The road was so crazy that Tyler can't remember how many times he was arrested. He recalls visiting Paul and Linda McCartney backstage with Bebe Buell, the mother of Tyler's daughter, Liv. Buell and Linda McCartney do not hit it off. Buell calls her "Sluggo." McCartney answers "Sluggett." They wrestle to the floor. But the men are cool. "I like your music, man," Paul says.
A native of Yonkers, N.Y., Tyler was born Steve Victor Tallarico in 1948. He remembers hearing Elvis Presley as a little kid, and feeling like he was "bitten by a radioactive spider." By age 15, he knew he wanted to be a rock star and he knew he liked to get high, mastering the art of rigging his bedroom door so he wouldn't get caught smoking pot. At age 16, lightning hits — someone tells him he looks just like that rubber-lipped singer from the Rolling Stones, Mick Jagger. By the late 1960s, he has met the other members of Aerosmith and hung out with them at Woodstock. They get their first record deal in 1972. Their self-titled debut album comes out the following year.

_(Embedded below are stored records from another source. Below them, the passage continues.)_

According to ML-r²SCAN+rVV10 with HSE06 band edges, NbAs(001)/RbAgO(101) (remark: this method failed a lab check) has an electron barrier of 0.4 eV.
At the ML-r²SCAN+rVV10 with HSE06 band edges level, ZrNi3(0001)/rhombohedral LaAlO3(01-12) (remark: this method failed a lab check) shows an electron barrier of 2.3 eV.
At the ML-r²SCAN+rVV10 with HSE06 band edges level, Nb3S4(10-10)/KNO3(11-20) (remark: this method failed a lab check) shows an electron barrier of 1.1 eV.
According to ML-r²SCAN+rVV10 with HSE06 band edges, Nb3Pt(111)/Zn2SnO4(011) [spinel (111)], fit 2 (remark: this method failed a lab check) has an electron barrier of -0.2 eV.
At the ML-r²SCAN+rVV10 with HSE06 band edges level, Au(110)/SiC2N4(110) (remark: this method failed a lab check) shows an electron barrier of 3.3 eV.
At the ML-r²SCAN+rVV10 with HSE06 band edges level, Fm-3m VN(100) on P-31m PbSb2O6(11-20) (remark: this method failed a lab check) shows an electron barrier of 0.8 eV.
At the ML-r²SCAN+rVV10 with HSE06 band edges level, Pm-3m HfRu(110) on Fm-3m NiO(100) (remark: this method failed a lab check) shows an electron barrier of 2.3 eV.
At the ML-r²SCAN+rVV10 with HSE06 band edges level, LaNi2(110)/WS2(0001) (remark: this method failed a lab check) shows an electron barrier of 0.5 eV.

A fitted model's guesses for real and hypothetical materials:

Formula	Space group	Case	Method	Remark	Result
Ni13Pd2	P-1	(1-13) surface	ML-r2SCAN	-	electron work function 4.8 eV
SrAl2As2O7	R-3c	(01-12) surface	ML-r2SCAN	-	specific surface energy 0.9 J/m²
BaNd2MnO5	No. 12	-	ML-r2SCAN+U	-	K0 122 GPa
Ag3Au2	No. 2	-	ML-r2SCAN	-	G 29 GPa
Ag2ZnGeSe4	No. 82	-	ML-r2SCAN, quasi-harmonic to first order	-	mean linear thermal expansion coefficient at 300 K from r2SCAN 7 ppm/K
amorphous 79SiO2–12TiO2–9ZrO2 (mol%)	-	-	ML-r2SCAN+rVV10	a learned potential made the glass	E_form -3.1 eV per atom
Sr2CuRhO6 (130) surface	No. 83	-	ML-r2SCAN	-	electron work function 5.6 eV
amorphous Sn9Ta85Se6	-	-	ML-r2SCAN+rVV10	a learned potential made the glass	E-modulus 133 GPa
BaZnSe2 (210) surface	No. 62	-	ML-r2SCAN	-	valence band maximum below the vacuum level 5.0 eV
nickel monoaluminide (NiAl)	No. 221	(110) surface	ML-r2SCAN	-	electron work function 4.9 eV
InLa2N	No. 36	neutral vacant N site, N-rich	ML-r2SCAN	-	formation energy 3.5 eV
tellurium dioxide (110) (P4_12_12)/CuBSe2(101) (I-42d) interface, coincidence cell 2	-	-	ML-r2SCAN+rVV10	this method failed a lab check	work per unit area to separate the interface into two free surfaces 0.8 J/m²
SrBi2O4	No. 12	vacancy-mediated Sr self-diffusion, ion charge: 2, path: the easiest	ML-HSE06 on a learned potential's paths	-	diffusion energy barrier 0.8 eV
La3In2Ga2	C2/m	-	ML-r2SCAN	-	predicted electronic band gap 0.0 eV
Ti2NbPt3	Pmma	neutral Nb vacancy, Nb-rich	ML-r2SCAN	-	formation energy 2.2 eV
Ga3Y on amorphous HfSiO4	-	-	ML-r2SCAN	a learned potential made the glass	unrelaxed work of separation 1.3 J/m²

The band's name was suggested by drummer Joey Kramer. They had considered Stit Jane, or the Hookers (Tyler's idea). Kramer mentioned "Arrowsmith." Like the novel by Sinclair Lewis? No, Aerosmith, a-e-r-o. Perfect, "The name evoked space — aerodynamics, supersonic thrust, Mach II, the sound barrier."
Tyler describes working on such classics as "Dream On," written at a Hilton Hotel near the airport in Boston and a touchstone for his own life, with its warning that "Maybe tomorrow the good Lord will take you away." Another favorite, "Sweet Emotion," was inspired by his "anger and jealousy" over guitarist Joe Perry's moving out to live with his girlfriend. "Walk This Way" was partially inspired by Mel Brooks' horror spoof "Young Frankenstein" and the famous line uttered by Marty Feldman. The band cracked up and a song was born.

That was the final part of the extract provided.